Finally we are left with things that pass all of those tests but that I happen to think are bad ideas. That isn't a good reason for me to object to a permanent change of sovereignty because I think those should be made based on enduring principles and not on the fact that the current EU rules suit me better than the desires of the current government.

Anyway you're left with a grab bag of the trivial and the irrelevant. Are we going to get any additional UK productivity from repealing the WTD? No as it was widely opted out of anyway. Do I think it would make us a better society not to have it? Also no but that's a personal view.

That doesn't mean that Scottish independence has to be an equally bad idea as Brexit and it certainly doesn't mean that other people can't disagree with my conclusions that both Brexit and Scottish independence are bad ideas. I do think that it is ultimately on the proposer of radical change, in this case the SNP, to make a compelling case for what the new model looks like. Unfortunately they may well have taken a lesson from Brexit that you can get your political goals through without doing any such thing.

I think that Scottish independence has a stronger ultimate motivation than Brexit but I also think the challenges and costs of doing it are substantially higher. If I still lived in Scotland, would definitely vote against. As I don't, wish them good luck whichever way.


Also two further points (As if this comment isn't long enough, I know...)

it would give Scotland an opportunity to join the EU as a newly independent member state that it would probably take up very quickly, avoiding a great deal of the short-, medium- and long-term structural economic and ecological damage that the present UK administration seems hell-bent on self-inflicting.

Geography dictates that there is no escape from deep economic ties to England, just as there is no way for the UK and the EU not to have a shared economic future.

Ecological damage I don't quite get since many such issues are devolved and are scarcely better in the rEU than in either England or Scotland.
posted by atrazine at 7:45 AM on August 30, 2022 [8 favorites]

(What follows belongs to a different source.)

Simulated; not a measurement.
{"formula": "Pr(HF)(BF4)2F", "space_group": "P2_1/m", "property": "elastic stiffness", "method": {"name": "r²SCAN, from the stresses under strains of about 1% with the atoms relaxed, at 0 K", "program": "our DFT code", "known_error": "In our tests of r²SCAN on semiconductors and insulators without moments, the bulk modulus was typically 6% from the measured one (167 crystals), and the shear modulus 4%, mostly too high (57)."}, "notes": ["The constants are the independent ones, in Voigt's notation, with x along a and y in the plane of a and b.", "The first three moduli are a polycrystal's, as Hill's means of Reuss's and Voigt's bounds, and they give the sound speeds and the Debye temperature. The hydrostatic bulk modulus is a single crystal's, in the limit of zero pressure. The minimum conductivity is Cahill's estimate of what vibrations alone would carry in the same solid fully disordered, at high temperature, and isn't the crystal's.", "An elastically stable crystal can still have unstable vibrations.", "With 4f held in the core, any softening from those electrons' order or their response to a strain is left out. In our tests on 19 such crystals of trivalent lanthanides, eight of them elements, the bulk modulus was typically 4% from the measured one.", "The remaining notes are on the crystal's structure and ground state.", "Pr is calculated as trivalent, with its 4f electrons held in the core, so their moment and levels are left out. Its PAW file is pslibrary's, regenerated with an added f projector that was set by agreement with VASP.", "Pr's filled 4f level can really lie above the anions' bands, and narrow the gap greatly.", "The gap in r²SCAN is usually too narrow, unless a real 4f level lies inside it."], "structure": {"cell": {"a": 7.192, "b": 5.928, "c": 8.756, "beta": 112.88}, "sites": [["Pr", "2e", 0.2357, 0.25, 0.1582], ["B", "2e", 0.4219, 0.25, 0.8107], ["B", "2e", 0.739, 0.25, 0.5493], ["H", "2e", 0.9453, 0.25, 0.3636], ["F", "2a", 0, 0, 0], ["F", "2e", 0.2809, 0.25, 0.8868], ["F", "2e", 0.33, 0.25, 0.6428], ["F", "2e", 0.5757, 0.25, 0.3959], ["F", "2e", 0.9192, 0.25, 0.525], ["F", "2e", 0.9522, 0.25, 0.2561], ["F", "4f", 0.2695, 0.5575, 0.3605], ["F", "4f", 0.4527, 0.5573, 0.1322]], "relaxed_in": "r²SCAN", "starting_structure": "a calculated one from the Materials Project"}, "values": {"bulk_modulus_GPa": 42.2, "shear_modulus_GPa": 19.9, "young_modulus_GPa": 51.5, "poisson_ratio": 0.3, "elastically_stable": true, "elastic_constants_GPa": {"C11": 54.9, "C12": 27.2, "C13": 30.0, "C22": 76.1, "C23": 41.4, "C33": 58.5, "C44": 28.3, "C55": 34.5, "C66": 18.4, "C15": -2.4, "C25": 6.3, "C35": -1.5, "C46": 9.9}, "density_g_per_cm3": 3.41, "hydrostatic_bulk_modulus_GPa": 41.4, "bulk_modulus_bounds_GPa": [41.4, 43.0], "shear_modulus_bounds_GPa": [17.4, 22.3], "universal_anisotropy_index": 1.4, "bulk_over_shear_modulus": 2.12, "young_moduli_along_x_y_z_GPa": [38.6, 44.2, 30.5], "linear_compressibilities_along_x_y_z_per_TPa": [11.6, 4.72, 7.8], "longitudinal_sound_speed_km_per_s": 4.48, "transverse_sound_speed_km_per_s": 2.41, "mean_sound_speed_km_per_s": 2.69, "debye_temperature_K": 348, "minimum_lattice_thermal_conductivity_W_per_m_K": 0.97}, "ground_state": {"method": "r²SCAN", "program": "our DFT code", "energy_above_hull_meV_per_atom": 0, "magnetic_order_without_4f_moments": "none"}, "run_times": {"this_property": ["Our DFT code, r²SCAN relaxation in a fixed cell for the elastic constants, 9 runs (28 atoms, 60 k-points): from 13 s (3 steps) to 35 s (6 steps) on 16 vCPUs (AMD EPYC), summing to 3.6 min."]}}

[-4.85, -0.2, 32.49], [-6.07, -4.28, 32.57], [-7.05, -1.7, 32.36], [-7.36, -3.35, 31.83], [-6.55, -0.06, 31.48], [-9.61, -0.37, 31.3], [-6.07, 1.6, 30.57], [-3.44, -2.36, 30.58], [-8.19, 0.17, 30.5], [-7.31, -3.76, 30.16], [-6.03, -1.03, 30.03], [-7.84, 1.9, 28.86], [-4.44, -1.37, 29.29], [-7.11, -2.62, 28.23], [-7.28, -4.98, 28.08], [-4.94, -2.86, 28.47]], "relaxed_positions_A": [[-2.71, 1.94, 7.31], [-6.64, -0.13, 7.18], [-2.2, 4.45, 7.48], [-7.76, -3.67, 8.05], [-2.74, 5.93, 8.26], [-4.13, 0.1, 8.52], [-1.35, 1.82, 9.51], [-8.38, -3.92, 9.67], [-6.28, -1.33, 9.83], [-9.04, -2.47, 10.45], [-4.26, 2.36, 10.68], [-2.79, 0.08, 10.95], [-2.79, 4.14, 12.22], [-1.3, 1.88, 12.46], [-10.48, -0.18, 12.71], [-7.69, -1.26, 13.19], [-8.38, -5.65, 13.5], [-4.29, 2.44, 13.73], [-9.68, -2.82, 14.54], [-8.38, -1.64, 14.77], [-0.69, 0.87, 15.09], [-9.07, -0.2, 15.56], [-7.08, -2.26, 15.81], [-2.79, 2.38, 16.05], [-2.79, 6.4, 17.33], [-9.68, -2.77, 17.57], [-7.69, -4.83, 17.82], [-2.1, 1.01, 18.3], [-8.38, -3.39, 18.61], [-7.08, -2.2, 18.84], [-9.68, -0.56, 19.65], [-2.79, 0.62, 19.88], [-9.07, -3.77, 20.2], [-3.49, 2.06, 20.67], [-7.08, -0.0, 20.92], [-2.79, 4.64, 21.16], [-8.4, -5.12, 22.46], [-9.88, -0.6, 22.81], [-7.68, -2.52, 22.97], [-2.01, 3.25, 23.61], [-8.47, -1.13, 23.77], [-1.56, 0.15, 23.91], [-4.36, 1.96, 24.77], [-2.92, 2.94, 25.11], [-8.91, -1.41, 25.45], [-3.43, 4.44, 25.82], [-2.02, 2.08, 26.38], [-5.49, -0.21, 25.78], [-8.3, 1.94, 7.31], [-1.05, -0.13, 7.18], [-4.99, -2.45, 7.48], [-4.97, 3.23, 8.05], [-5.53, -0.97, 8.26], [-9.71, 0.1, 8.52], [-6.93, 1.82, 9.51], [-5.59, 2.98, 9.67], [-3.49, 5.57, 9.83], [-3.45, -2.47, 10.45], [-7.06, -4.54, 10.68], [-8.38, 0.08, 10.95], [-5.59, -2.77, 12.22], [-6.89, 1.88, 12.46], [-4.9, -0.18, 12.71], [-2.1, -1.26, 13.19], [-5.59, 1.25, 13.5], [-7.08, -4.47, 13.73], [-4.09, -2.82, 14.54], [-2.79, -1.64, 14.77], [-6.28, 0.87, 15.09], [-3.49, -0.2, 15.56], [-4.29, 4.64, 15.81], [-5.59, -4.52, 16.05], [-5.59, -0.51, 17.33], [-4.09, -2.77, 17.57], [-4.9, 2.08, 17.82], [-7.69, 1.01, 18.3], [-5.59, 3.51, 18.61], [-4.29, 4.7, 18.84], [-4.09, -0.56, 19.65], [-8.38, 0.62, 19.88], [-6.28, 3.13, 20.2], [-6.28, -4.85, 20.67], [-1.5, -0.0, 20.92], [-5.59, -2.26, 21.16], [-5.62, 1.8, 22.42], [-4.23, -0.52, 22.85], [-4.88, 4.38, 22.8], [-4.77, -3.73, 23.77], [-2.76, -1.13, 23.68], [-7.27, 0.17, 23.81], [-7.0, -5.2, 24.75], [-5.62, -4.21, 25.25], [-3.29, -1.57, 25.27], [-6.31, -2.76, 26.0], [-7.44, 1.77, 26.44], [-0.07, 0.09, 26.22], [-4.09, 0.71, 46.57], [-1.56, -0.67, 46.44], [-1.7, 2.24, 46.45], [-2.47, 0.77, 45.93], [-9.65, -3.19, 45.57], [-4.57, 4.64, 45.61], [-5.23, 3.09, 45.72], [-3.0, -1.7, 44.42], [-2.82, 4.47, 45.02], [-2.27, 0.88, 44.16], [-4.84, 0.17, 43.92], [-10.97, -0.25, 43.85], [-3.21, -0.43, 43.14], [-2.31, 2.74, 42.67], [-1.62, -0.85, 42.35], [-8.51, -5.19, 42.29], [-2.21, 4.97, 41.87], [-3.5, 0.86, 41.7], [-4.4, 3.48, 41.74], [-4.84, 1.88, 41.18], [-3.88, 5.14, 40.88], [-8.51, -5.41, 40.57], [-0.58, -0.11, 40.04], [-1.43, 2.53, 40.0], [-2.74, -1.64, 39.89], [-4.84, 1.68, 39.44], [-3.26, 4.29, 39.38], [-2.63, 0.59, 39.01], [-1.72, 3.83, 38.54], [-5.0, 3.62, 38.07], [-4.37, -0.09, 37.7], [-2.79, 2.52, 37.64], [-2.1, -1.05, 37.19], [-10.39, -1.78, 37.08], [-8.44, -6.04, 37.04], [-3.32, 6.16, 36.51], [-3.75, -0.93, 36.2], [-2.79, 2.32, 35.9], [-3.24, 0.72, 35.37], [-4.09, 3.36, 35.33], [-1.21, 2.64, 35.22], [-3.32, 5.97, 34.77], [-3.13, -1.78, 34.71], [-5.29, 1.42, 34.34], [-4.39, 4.66, 33.86], [-0.67, 1.01, 33.41], [-2.86, 4.25, 32.96], [-5.45, 3.33, 32.92], [-8.97, -3.68, 32.47], [-1.91, -0.86, 32.48], [-2.72, 1.73, 32.39], [-3.25, 0.14, 31.9], [-2.21, 3.32, 31.48], [-5.44, 3.1, 31.18], [-10.16, -1.9, 30.66], [-8.2, -6.23, 30.94], [-3.83, 3.34, 30.46], [-3.27, 0.01, 30.17], [-1.52, 2.55, 29.9], [-4.01, 5.68, 30.15], [-8.42, -5.23, 29.42], [-2.99, 1.51, 28.5], [-4.3, -0.23, 27.93], [-0.96, 0.34, 28.58], [-8.29, -2.74, 46.57], [-5.75, -4.12, 46.44], [-5.89, -1.21, 46.45], [-6.66, -2.69, 45.93], [-5.46, 0.26, 45.57], [-8.76, 1.19, 45.61], [-9.42, -0.36, 45.72], [-7.19, -5.15, 44.42], [-7.02, 1.02, 45.02], [-6.46, -2.57, 44.16], [-9.04, -3.28, 43.92], [-6.78, 3.2, 43.85], [-7.4, -3.88, 43.14], [-6.51, -0.71, 42.67], [-5.81, -4.3, 42.35], [-4.32, -1.73, 42.29], [-6.4, 1.52, 41.87], [-7.69, -2.59, 41.7], [-8.59, 0.02, 41.74], [-9.04, -1.57, 41.18], [-8.07, 1.69, 40.88], [-4.31, -1.96, 40.57], [-4.77, -3.56, 40.04], [-5.62, -0.92, 40.0], [-6.93, -5.09, 39.89], [-9.04, -1.77, 39.44], [-7.45, 0.84, 39.38], [-6.82, -2.86, 39.01], [-5.91, 0.38, 38.54], [-9.19, 0.17, 38.07], [-8.56, -3.54, 37.7], [-6.98, -0.93, 37.64], [-6.29, -4.51, 37.19], [-6.2, 1.67, 37.08], [-4.25, -2.59, 37.04], [-7.51, 2.71, 36.51], [-7.94, -4.39, 36.2], [-6.98, -1.13, 35.9], [-7.44, -2.73, 35.37], [-8.28, -0.09, 35.33], [-5.4, -0.81, 35.22], [-7.51, 2.52, 34.77], [-7.32, -5.23, 34.71], [-9.49, -2.03, 34.34], [-8.57, 1.24, 33.87], [-4.92, -2.41, 33.45], [-7.05, 0.8, 32.99], [-9.59, -0.13, 33.02], [-4.85, -0.2, 32.48], [-6.08, -4.28, 32.57], [-7.04, -1.71, 32.34], [-7.36, -3.35, 31.83], [-6.55, -0.06, 31.47], [-9.61, -0.37, 31.3], [-6.07, 1.6, 30.56], [-3.47, -2.37, 30.59], [-8.19, 0.17, 30.49], [-7.3, -3.77, 30.15], [-6.02, -1.02, 30.01], [-7.84, 1.91, 28.88], [-4.44, -1.36, 29.28], [-7.09, -2.62, 28.23], [-7.28, -4.99, 28.06], [-4.92, -2.85, 28.45]], "largest_force_eV_per_A": 0.079}, "notes_on_the_results": {"warnings": ["The joined cell has rearranged, moving an atom of O in CaGe₂O₅ by 2.3 Å, and another search could end elsewhere.", "Alone, the slab of CaGe₂O₅ has rearranged, moving an atom of O by 1.3 Å. Its bare levels are that slab's, and the work is measured against it."]}, "run_times": ["structure search with the learned potential PET-MAD and D3 (224 atoms): 842 s on 16 vCPUs (AMD EPYC).", "r²SCAN+rVV10 potentials and edges of a bulk crystal in our DFT code, 2 runs (12 to 16 atoms): 6 to 7 s each on 16 vCPUs (AMD EPYC).", "HSE06 band edges of a bulk crystal in our DFT code, 2 runs (12 to 16 atoms): 9 to 16 s each on 16 vCPUs (AMD EPYC).", "r²SCAN+rVV10 relaxation of a slab in our DFT code, 5 runs (96 to 224 atoms): 137 to 1,389 s each on 16 vCPUs (Intel Xeon).", "r²SCAN+rVV10 single point of a slab in our DFT code, 5 runs (96 to 224 atoms): 61 to 577 s each on 16 vCPUs (Intel Xeon)."]}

@atrazine, don't apologise! This is really interesting stuff, and more insightful than most commentary on these issues than most media analysts.
posted by vincebowdren at 1:29 PM on August 30, 2022 [2 favorites]


Geography dictates that there is no escape from deep economic ties to England, just as there is no way for the UK and the EU not to have a shared economic future.

Agreed. It does seem to me, though, it's not so much that frictionless trade with the EU would make up for the inevitable impediments to trade across any new Scottish-UK land border, as that the UK is currently doing such a comprehensive job of burning its own economy to the ground that Scotland might well need frictionless trade with the EU just for the sake of hanging onto a few ashes to rise from.

Ultimately the UK will be left with no choice but to attempt to rejoin the EU. Even with all the intractable structural problems involved, an economically unified Europe with internal freedom of movement cannot help but be more secure and more prosperous than an economically fragmented one. As you say, it's all about the geography and the British Isles are part of Europe despite what "heavy fog on Channel, Continent isolated" nuff-nuffs like Rees-Mogg think.

Brexit was a massively and fundamentally stupid move exactly because it was predicated on denying that reality. If what's left of the UK ends up with two land borders with EU member states, both of which would have to end up doing better economically than it, then the stupidity of staying out becomes that much more apparent and trying to get back in will be approached with that much more urgency.